These insights carry through to the mxnorm summaries of the data as well:

summary(mx_flex_q50)
#> Call:
#> `mx_dataset` object with 4 slide(s), 3 marker column(s), and 1 metadata column(s)
#> 
#> Normalization:
#> Data normalized with transformation=`None` and method=`median_divide`
#> 
#> Anderson-Darling tests:
#>       table mean_test_statistic mean_std_test_statistic mean_p_value
#>  normalized              37.245                  26.157            0
#>         raw              32.490                  22.525            0
#> 
#> Threshold discordance scores:
#>       table mean_discordance sd_discordance
#>  normalized            0.045          0.046
#>         raw            0.410          0.191
#> 
#> Variance proportions (slide-level):
#>       table  mean    sd
#>  normalized 0.008 0.010
#>         raw 0.940 0.055
plot_mx_proportions(mx_flex_q50)

Note that since the metadata and IDs are simulated, this more specified random effects model does not necessarily perform better than the initial simple model, but does point to the flexibility of analyzing the results of a normalization method using mxnorm.

Methodology background

In the mxnorm package, we adapt multiple normalization methods from existing literature and R software (R Core Team 2020) into the multiplexed imaging space. Here we break down the methodological foundations of some of the normalization algorithms used here (ComBat and functional data registration), as well as the mathematical background of some metrics & statistical quantities used in the package to quantify effective normalization techniques.

ComBat

Mathematical background of the ComBat algorithm

We adapted the empirical Bayes framework of the ComBat algorithm (Fortin et al. 2017; Johnson, Li, and Rabinovic 2007) for multiplexed imaging data. Empirical Bayesian methodology can best be described as an alternative to Bayesian analysis, with the analyst assuming priors on the parameters of interest and deriving posterior distributions to collect results, but estimation procedures for the hyper-parameters are informed by the data used in the modeling process. Namely, esteemed statistician George Casella describes the empirical Bayes paradigm as follows:

The empirical Bayesian agrees with the Bayes model but refuses to specify values for [the hyper-parameters]. Instead, he estimates these parameters from the data. (Casella 1985)
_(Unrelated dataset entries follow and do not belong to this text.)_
Formula	Symmetry	Functional	400–700 nm absorption cross section per volume of a sphere in water in the small-particle limit [μm²/μm³]	700–1350 nm absorption cross section per volume of a sphere in water in the small-particle limit [μm²/μm³]
trigonal MgPd$_2$CuGa$_2$	P$\bar{3}$m1, #164	r2SCAN	27	2.6
monoclinic In$_2$Hf$_3$Se$_6$	C2/m, #12	r²SCAN+rVV10	9.1	9.6
rhombohedral GeAs$_3$	R$\bar{3}$m, #166	r²SCAN+rVV10	7.4	7.5
tetragonal YPtGa$_5$	P4/mmm, #123	r2SCAN	13	5.3
rhombohedral AgAu$_2$Cd$_4$	R$\bar{3}$m, #166	r2SCAN	20	1.5
Sc2Zn2Sn	P4/mbm	r2SCAN	15	5.2
LiYPt2Ge2	P-3m1	r2SCAN	27	5.0
tetragonal TiNb$_2$Pt	P4$_2$/mmc, #131	r2SCAN	11	2.8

Building upon the ComBat algorithm, which itself assumes that batch effects in microarray data can be corrected with a standardization procedure for the mean and variance across batches (Johnson, Li, and Rabinovic 2007), we can parameterize mean and variance of the slide-level batch effects, with the location-scale model as follows (Harris et al. 2022):

\[Y_{ic}(u) = \alpha_c + \gamma_{ic} + \delta_{ic} \varepsilon_{ic}(u).\]

where we define \(Y_{ic}(u)\) as the intensity of unit \(u\) on slide \(i\) for marker channel \(c\) and \(\alpha_c\) as the the grand mean of \(Y_{ic}(u)\) for channel \(c\), where \(\gamma_{ic}\) is the mean batch effect of slide \(i\) for channel \(c\) and \(\delta_{ic}^2\) is the variance batch effect of slide \(i\) for channel \(c\). Though in principle, units can be at the pixel or cell level, in our application, \(Y_{ic}(u)\) is the median cell intensity (or its transformed counterpart) of a selected marker for a given segmented cell on a specific slide in the dataset. We calculate the hyper-parameter estimates using the method of moments and iterate between estimating the hyper-parameters and batch effect parameters until convergence. Upon convergence, we use these batch effects, \(\hat\gamma_{ic}^*\) and \(\hat\delta_{ic}^*\), to adjust the data, \[ Y_{ic}^*(u) = \frac{\hat\sigma_c^2}{\hat\delta_{ic}^*}(Z_{ic}(u) - \hat\gamma_{ic}^*) + \hat\alpha_c. \]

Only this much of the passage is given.